This was all part of redefining the nation's economic debate. In place of the orthodoxy that put ``business'' in one corner and ``workers'' and ``consumers'' in the other, it was now producers - workers and management alike - on the one hand, and on the other the arbitrageurs and other financial operators who take slices of the pie without helping to make it bigger. No small agenda for a business school dean.

``Intellectual ideas don't persuade anyone,'' Thurow says. ``Events persuade you that your old ideas are wrong.'' He speaks like a man who writes on deadline and has neither words nor time to waste. Yet he retains the easy, small-town geniality of his native Montana. With corduroy dungarees and a sunny, boyish face, he could almost be mistaken for a graduate assistant.

Business schools have pushed number-crunching and finance largely because these are sophisticated and given to elegant computer models, he says. (``I often think Harvard's motto should be `Pulchritude' instead of `Veritas,' he adds, only half joking.) But the economic decline of the last decade has brought people down to earth, he says. Econometric forecasts were twice as wrong during this period as they were during the decade before. ``The faculty in management schools realizes something has gone wrong,'' he says.

Its not just business schools that encourage short-term thinking, of course. Under the present rules, pressures in that direction are built right into the game. In ``The Zero Sum Solution,'' Thurow recounts what happened a few years ago when ITT executives cut the company's stock dividend to invest in new technology. The company's stock fell and corporate raiders began circling overhead, all because the executives tried to look ahead. Only Congress can address problems like that. But Thurow thinks business schools have definitely made things worse. ``We can at least reduce our contribution,'' he says.

But will students buy a less glamorous career track? The prodigious salaries in investment banking are a mighty lure, Thurow acknowledges. But he sees an increasing demand for managers who understand products and how they are made. In West Germany and Japan, top executives come overwhelmingly from engineering, but close to 80 percent of top American managers have backgrounds in law, finance, and marketing. The reason, Thurow says, is that these skills seemed most important in the '60s, when America faced little competition from abroad. ``Ten years from now, a high percentage in top management will come from technical backgrounds,'' Thurow predicts.

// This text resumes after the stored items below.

Q: What does SevenNet-0 (machine-learned potential) give for MgHf2O5 [Cmcm] (+0.5% biaxial strain in the (010) plane)?
A: The V/N is 13.6 Å³ per atom.

Q: What does PBEsol give for PtAg3 [Pm-3m] (+1.5% biaxial strain in the (001) plane)?
A: The V/N is 16.2 Å³ per atom.

In experiments on YTe (Fm-3m), the volume is 28.57 Å³/atom (diffraction).
Q: What does PET-OMAD-S (machine-learned potential) give for cubic YTe [F4̄3m, no. 216]?
A: The V/N is 38.7 Å³ per atom.

Experiment gives AlPO4 (P3121) a volume of 12.89 Å³/atom (diffraction).
Q: What does PBE give for berlinite AlPO₄ [P3₁21, no. 152]?
A: The V/N is 13.8 Å³ per atom.

Task: estimate the PBEsol result for orthorhombic ordered Hf₀.₇₅Zr₀.₂₅O₂ [Pmm2, no. 25].
Answer: V/N 10.9 Å³ per atom

Q: What does PBE give for cubic AgCu₂Sn [F4̄3m, no. 216]?
A: The V/N is 16.5 Å³ per atom.

Q: What does PBEsol give for tetragonal PbSnSeTe [P4/mmm, no. 123] (-1% axial strain in the [110] direction)?
A: The V/N is 29.8 Å³ per atom.

Q: What does PBEsol give for orthorhombic Ti₅NiBSi₂ [Amm2, no. 38] (+1% equibiaxial strain in (001))?
A: The V/N is 13.6 Å³ per atom.

As measured, Sb2Te3 (R-3m) has a volume of 31.97 Å³/atom (302 K, diffraction).
Q: What does SevenNet-0+D3(BJ) (machine-learned potential) give for rhombohedral Sb₂Te₃ [R3̄m, no. 166]?
A: The V/N is 31.3 Å³ per atom.

Task: estimate the PBEsol result for Fe2Mn3Ni3 [Pmmm] (remark: doubtful).
Answer: V/N 10.7 Å³ per atom

In the lab, C (Fd-3m) shows a volume of 5.67 Å³/atom (313 K, diffraction).
Q: What does GFN1-xTB (tight binding) give for C [R-3m] (started as R-3m (form 2))?
A: The V/N is 8.6 Å³ per atom.

Measurements on NaF (Fm-3m) find a volume of 12.49 Å³/atom (341 K, diffraction).
Task: estimate the RPBE result for rock salt NaF [Fm3̄m, no. 225].
Answer: V/N 14.1 Å³ per atom

Q: What does PET-OMAD-S+D3(BJ) (machine-learned potential) give for orthorhombic ordered Zr₀.₅Ti₀.₅NI [Pmm2, no. 25]?
A: The V/N is 20.7 Å³ per atom.

Q: What does PET-MAD-S 1.6 (machine-learned potential) give for hexagonal K₅AgTe₃ [P6̄2m, no. 189] (pressure: 0.5 GPa)?
A: The V/N is 41.7 Å³ per atom.

Task: estimate the PBEsol result for L21 ZnCo₂Ge.
Answer: V/N 11.4 Å³ per atom

Task: estimate the PET-MAD-S 1.6 (machine-learned potential) result for rhombohedral Na₄PtPdF₁₂ [R3̄m, no. 166].
Answer: V/N 13.2 Å³ per atom

Task: estimate the PET-OMAD-S (machine-learned potential) result for hexagonal V₂WC₃ [P6̄2c, no. 190].
Answer: V/N 9.4 Å³ per atom

Task: estimate the PET-MAD-S 1.6 (machine-learned potential) result for tetragonal NbNi₉Al₂ [P4/mmm, no. 123] (+1.5% axial strain in the [100] direction).
Answer: V/N 11.4 Å³ per atom

Q: What does PBEsol give for cubic HgCr₂S₄ [Fd3̄m, no. 227]?
A: The V/N is 18.8 Å³ per atom.

Q: What does LDA give for LiFeF3 [Cmc21] (+2.4% biaxial strain in the (001) plane)?
A: The V/N is 10.0 Å³ per atom.

Q: What does PBEsol give for orthorhombic Ti₂CrN₃ [Immm, no. 71] (+0.8% equibiaxial strain in (001))?
A: The V/N is 9.1 Å³ per atom.

Q: What does MACE-MPA-0 (machine-learned potential) give for rhombohedral ordered Hg₀.₈Zn₀.₂Se [R3m, no. 160] (+1% axial strain in the [0001] direction)?
A: The V/N is 29.6 Å³ per atom.

Task: estimate the SevenNet-l3i5 (machine-learned potential) result for rhombohedral ordered Ge₁.₅Sn₁.₅N₄ [R3̄m, no. 166].
Answer: V/N 12.0 Å³ per atom

Q: What does PBE give for trigonal Ag₃Bi₂SbSe₆ [P3̄m1, no. 164]?
A: The V/N is 24.9 Å³ per atom.

Task: estimate the PET-OMat-S (machine-learned potential) result for HgZnS2 [P63mc].
Answer: V/N 23.4 Å³ per atom

Q: What does r²SCAN give for trigonal HfMoSi₂C₄ [P3m1, no. 156] (-1% equibiaxial strain in (0001))?
A: The V/N is 12.2 Å³ per atom.

When LaAlO3 (Pm-3m) is measured, the volume is 11.08 Å³/atom (diffraction).
Task: estimate the TPSS result for cubic LaAlO₃ [Pm3̄m, no. 221].
Answer: V/N 10.9 Å³ per atom

Task: estimate the PET-OMat-S (machine-learned potential) result for La3Pt2 [R-3].
Answer: V/N 28.2 Å³ per atom

Task: estimate the PBE+U result for Sr2HfSnO6 [I4/m].
Answer: V/N 14.0 Å³ per atom

Q: What does GFN1-xTB (tight binding) give for trigonal Ge₂Si [P3m1, no. 156]?
A: The V/N is 23.5 Å³ per atom.

Task: estimate the LDA result for hexagonal ordered MoS₀.₅Se₀.₅Te [P6̄m2, no. 187] (P6̄m2 configuration, 0% heteroatomic pairs).
Answer: V/N 20.7 Å³ per atom

Task: estimate the r²SCAN+D3(BJ) result for trigonal ordered WS₁.₅Se₀.₅ [P3̄m1, no. 164] (P3̄m1 configuration, 5% heteroatomic pairs).
Answer: V/N 18.6 Å³ per atom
DFT results

rock-salt YTe (space group Fm-3m), r2SCAN structure by PBEsol + Boltzmann transport with a constant mean free path (remark: the same calculation in r2SCAN missed its lab check; without dispersion, so weakly bound layers or chains may lie too far apart; the lattice has imaginary phonons at 295 K in one or more functionals) -> normal Hall coefficient at 295 K (low field, negative for n-type conduction) -2.91 ×10⁻¹⁰ m³/C
TlMo3Te3 (space group P63/m), r2SCAN structure by LAK + Boltzmann transport with a constant mean free path (remark: the same calculation in r2SCAN missed its lab check; without dispersion, so weakly bound layers or chains may lie too far apart; its Fermi surface is small, so slight doping could change this greatly; a component's sign depends on the scattering that is assumed; so anisotropic that a polycrystal's value can lie far from the mean; numerically unsure, as it hardly conducts in one direction) -> ordinary low-field Hall coefficient RH for B ∥ a at 295 K (negative for electrons) 1.92 ×10⁻¹⁰ m³/C, ordinary weak-field Hall coefficient at 295 K with the field along the c axis (negative for electron-like carriers) -1580 ×10⁻¹⁰ m³/C, ordinary Hall effect (OHE) coefficient averaged over orientations at 295 K (weak field, negative for electrons) -526 ×10⁻¹⁰ m³/C
full-Heusler SnPt2Sc, after r2SCAN structural relaxation by PBEsol + Boltzmann transport with a constant mean free path (remark: the same calculation in r2SCAN missed its lab check; the lattice has imaginary phonons at 295 K in one or more functionals) -> normal Hall coefficient at 295 K (low field, negative for n-type conduction) 0.091 ×10⁻¹⁰ m³/C
tetragonal Ta2Se (space group P4/nmm), after r2SCAN structural relaxation by r2SCAN + Boltzmann transport with a constant mean free path (remark: this method missed its lab check; without dispersion, so weakly bound layers or chains may lie too far apart; the mean Hall coefficient's sign depends on the scattering that is assumed; so anisotropic that a polycrystal's value can lie far from the mean) -> ordinary low-field Hall coefficient RH for B ∥ a at 295 K (negative for electrons) -5.47 ×10⁻¹⁰ m³/C, ordinary weak-field Hall coefficient at 295 K with the field along the c axis (negative for electron-like carriers) -0.895 ×10⁻¹⁰ m³/C, ordinary Hall effect (OHE) coefficient averaged over orientations at 295 K (weak field, negative for electrons) -3.95 ×10⁻¹⁰ m³/C
orthorhombic Ir3Y2Ge5 (space group Ibam), DFT-r2SCAN optimised structure, c0 < a0 < b0 by r2SCAN + spin-orbit coupling + Boltzmann transport with a constant mean free path (remark: the same calculation in r2SCAN missed its lab check) -> ordinary low-field Hall coefficient RH for B ∥ a at 295 K (negative for electrons) 2.73 ×10⁻¹⁰ m³/C, ordinary low-field Hall coefficient RH for B ∥ b at 295 K (negative for electrons) -1.08 ×10⁻¹⁰ m³/C, ordinary weak-field Hall coefficient at 295 K with the field along the c axis (negative for electron-like carriers) 9.30 ×10⁻¹⁰ m³/C, ordinary Hall effect (OHE) coefficient averaged over orientations at 295 K (weak field, negative for electrons) 3.65 ×10⁻¹⁰ m³/C
orthorhombic Cd2PdLa (space group Cmcm), at the r2SCAN equilibrium geometry, lattice constants ordered a < c < b by r2SCAN + spin-orbit coupling + Boltzmann transport with a constant relaxation time (remark: the same calculation in r2SCAN missed its lab check on Hall coefficients for a constant mean free path; a component's sign depends on the scattering that is assumed; so anisotropic that a polycrystal's value can lie far from the mean) -> ordinary low-field Hall coefficient RH for B ∥ a at 295 K (negative for electrons) -0.420 ×10⁻¹⁰ m³/C, ordinary low-field Hall coefficient RH for B ∥ b at 295 K (negative for electrons) 3.64 ×10⁻¹⁰ m³/C, ordinary weak-field Hall coefficient at 295 K with the field along the c axis (negative for electron-like carriers) 2.81 ×10⁻¹⁰ m³/C, ordinary Hall effect (OHE) coefficient averaged over orientations at 295 K (weak field, negative for electrons) 2.01 ×10⁻¹⁰ m³/C
ScSn2 (space group I41/amd), r2SCAN structure by r2SCAN + Boltzmann transport with a constant mean free path (remark: this method missed its lab check; so anisotropic that a polycrystal's value can lie far from the mean) -> ordinary low-field Hall coefficient RH for B ∥ a at 295 K (negative for electrons) -2.16 ×10⁻¹⁰ m³/C, ordinary weak-field Hall coefficient at 295 K with the field along the c axis (negative for electron-like carriers) -0.713 ×10⁻¹⁰ m³/C, ordinary Hall effect (OHE) coefficient averaged over orientations at 295 K (weak field, negative for electrons) -1.68 ×10⁻¹⁰ m³/C
CsCl-type LuHg (space group Pm-3m) by r2SCAN + Boltzmann transport with electron-phonon scattering (remark: this method missed its lab check on Hall coefficients for a constant mean free path) -> normal Hall coefficient at 295 K (low field, negative for n-type conduction) 0.488 ×10⁻¹⁰ m³/C, phonon-limited Hall mobility μH at 295 K 2.4 cm²/Vs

As part of MIT, the Sloan School is in an ideal position to produce such managers, he says. (See ``More Engineers for Factory Floors,'' March 9.) And in at least one respect, business schools are a good place to challenge economic orthodoxies generally. Unlike academics, executives need to understand how the world really works. Rather than building careers around econometric models, for example, they need to know where these break down. ``You want to convey areas of uncertainty'' Thurow says, so managers won't panic at predictions of downturns or inflation.

Thurow stresses that he isn't against finance. He just wants it in its rightful place. His model is an MIT PhD in chemistry who went on to the Fidelity Fund and the Cabot Corporation, specializing in high-tech investments. Thurow can't resist another dig at the other institution up the Charles. ``I would be perfectly willing to let someone from Harvard Business School finance McDonald's,'' he says.